Requirement
According to the paper summary on misclassification detection, what are the names of the two efficient algorithms designed to estimate the robust radius?
*** Opening Extract to read ***
RAT: Boosting Misclassification Detection Ability without Extra Data
Ge Yan, Tsui-Wei Weng
TL;DR
This work tackles misclassification detection for image classifiers by adopting robust radius, the input-space margin to the decision boundary, as a confidence score. It introduces two efficient radius estimators, RR-BS and RR-Fast, to enable fast and accurate MisD, and a data-efficient Radius Aware Training (RAT) method that improves detection without requiring extra data by selectively applying adversarial objectives to correct vs. misclassified examples. Empirical results show substantial improvements over baselines, including up to 29.3% AURC reduction and 21.62% FPR@95TPR reduction, and robustness to input corruptions such as CIFAR10-C. The combination of RR-based confidence and RAT yields a practical MisD framework with favorable speed-accuracy trade-offs and resilience across datasets and architectures.
Abstract
As deep neural networks(DNN) become increasingly prevalent, particularly in high-stakes areas such as autonomous driving and healthcare, the ability to detect incorrect predictions of models and intervene accordingly becomes crucial for safety. In this work, we investigate the detection of misclassified inputs for image classification models from the lens of adversarial perturbation: we propose to use robust radius (a.k.a. input-space margin) as a confidence metric and design two efficient estimation algorithms, RR-BS and RR-Fast, for misclassification detection. Furthermore, we design a training method called Radius Aware Training (RAT) to boost models' ability to identify mistakes. Extensive experiments show our method could achieve up to 29.3% reduction on AURC and 21.62% reduction in FPR@95TPR, compared with previous methods.
*** Closing Extract to read ***
*** Opening Data shown ***
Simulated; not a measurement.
{"formula": "Ca3AuIn3Sn2", "space_group": "P-62m", "property": "orbital make-up of the electronic states", "method": {"name": "r²SCAN, with Löwdin's projections of the states", "program": "our DFT code", "known_error": "In our tests on 61 crystals, our DFT code and VASP agreed within 0.05 eV on a centre and 1 point on a share nine times in ten, but another choice of orbitals often changes a share by 10 to 60% of itself, and typically moves a centre by 0.1 eV, or by 0.3 for an early metal's d and 0.7 for a metal's p."}, "notes": ["Our DFT code projects the states on free atoms' orbitals, made orthogonal by Löwdin's method, and our own script averages over energy, so counts and shares are approximate.", "A shell's centre is the mean energy of the middle 80% of its filled states, over all its element's atoms, and its marks are the means around their 10% and 90% points. Its count includes its share of the bonds, so a formally empty shell has one too.", "Energies are from the Fermi level, and states are counted down to −12 eV, or −17 for In 5s, In 5p, Sn 5s and Sn 5p. A shell may have gaps between its marks, so its centre is a mean and needn't be a level. Weight in a distant band can pull a mark far out, and the centre too.", "Densities of states are of both spins, and are converged to about 5%, except beside narrow peaks and in dips. Those at the Fermi level are averaged over about 0.1 eV, so beside a steep edge they take in its tail.", "The rest of the states lies in shells that aren't named, such as most elements' outer s, or in no orbital, as between the atoms. Most metals' empty p shells aren't projected on, so their neighbours' counts and shares take in part of that weight.", "The empty d shell of Ca is projected on for the shares, and not for the counts.", "The d shell of Ca is wide enough to take in part of the neighbours' states, so its weight at the Fermi level can be too high.", "These states are calculated without spin–orbit coupling, which would split Au 5d, In 5p and Sn 5p."], "values": {"filled_shells": {"Au 5d": {"electrons_per_atom": 9.6, "centre_eV": -4.99, "lower_mark_eV": -5.7, "upper_mark_eV": -4.2}, "In 5s": {"electrons_per_atom": 1.3, "centre_eV": -5.74, "lower_mark_eV": -8.8, "upper_mark_eV": -1.5}, "In 5p": {"electrons_per_atom": 2.4, "centre_eV": -3.1, "lower_mark_eV": -7.5, "upper_mark_eV": -0.7}, "Sn 5s": {"electrons_per_atom": 1.5, "centre_eV": -7.48, "lower_mark_eV": -9.0, "upper_mark_eV": -3.5}, "Sn 5p": {"electrons_per_atom": 3.5, "centre_eV": -2.22, "lower_mark_eV": -5.2, "upper_mark_eV": -0.7}}, "states_at_the_fermi_level_per_eV_per_atom": 0.19, "mean_states_per_eV_per_atom_in_ranges_from_the_fermi_level": {"−1.5 to 0 eV": 0.45, "−0.3 to 0 eV": 0.22, "0 to 0.3 eV": 0.18, "0 to 1.5 eV": 0.37}, "shares_at_the_fermi_level_percent": {"In 5p": 27, "Ca 3d": 22, "Sn 5p": 21, "In 5s": 15, "Sn 5s": 4, "Au 5d": 4, "the rest": 6}, "states_at_the_fermi_level_per_eV_per_atom_of_its_element": {"Ca 3d": 0.13, "Au 5d": 0.068, "In 5s": 0.086, "In 5p": 0.16, "Sn 5s": 0.036, "Sn 5p": 0.19}}, "structure": {"cell": {"a": 7.665, "c": 4.587}, "sites": [["Ca", "3f", 0.4062, 0, 0], ["Au", "1a", 0, 0, 0], ["In", "3g", 0.761, 0, 0.5], ["Sn", "2d", "1/3", "2/3", 0.5]], "relaxed_in": "r²SCAN", "starting_structure": "a guess, made by putting other elements into a known structure and scaling its cell"}, "ground_state": {"method": "r²SCAN", "program": "our DFT code", "energy_above_hull_meV_per_atom": 0, "magnetic_order": "none"}, "notes_on_the_results": {"notes": ["Within 1.5 eV of the Fermi level the density of states, per eV and atom and averaged over about 0.1 eV, is highest (0.68) at −0.85 eV. It stays above half of that from −2.83 to −0.53 eV, which reaches beyond those 1.5 eV. Within 1.5 eV of the Fermi level it is lowest (0.18) at +0.15 eV."]}, "run_times": {"this_property": ["Our DFT code, r²SCAN single point with density of states, 2 runs (9 atoms, 288 k-points, 1,400-point k-mesh for the density of states): 28 to 34 s each on 16 vCPUs (AMD EPYC).", "Of these, the runs added for the analysis of the shells (methods run: r²SCAN) used 9.1 vCPU-minutes.", "Of these, the runs added for the analysis of the Fermi level (methods run: r²SCAN) used 7.5 vCPU-minutes.", "A calculation may also rest on runs that weren't added for it."]}}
*** Closing Data shown ***
Answer to the exercise
RR-BS and RR-Fast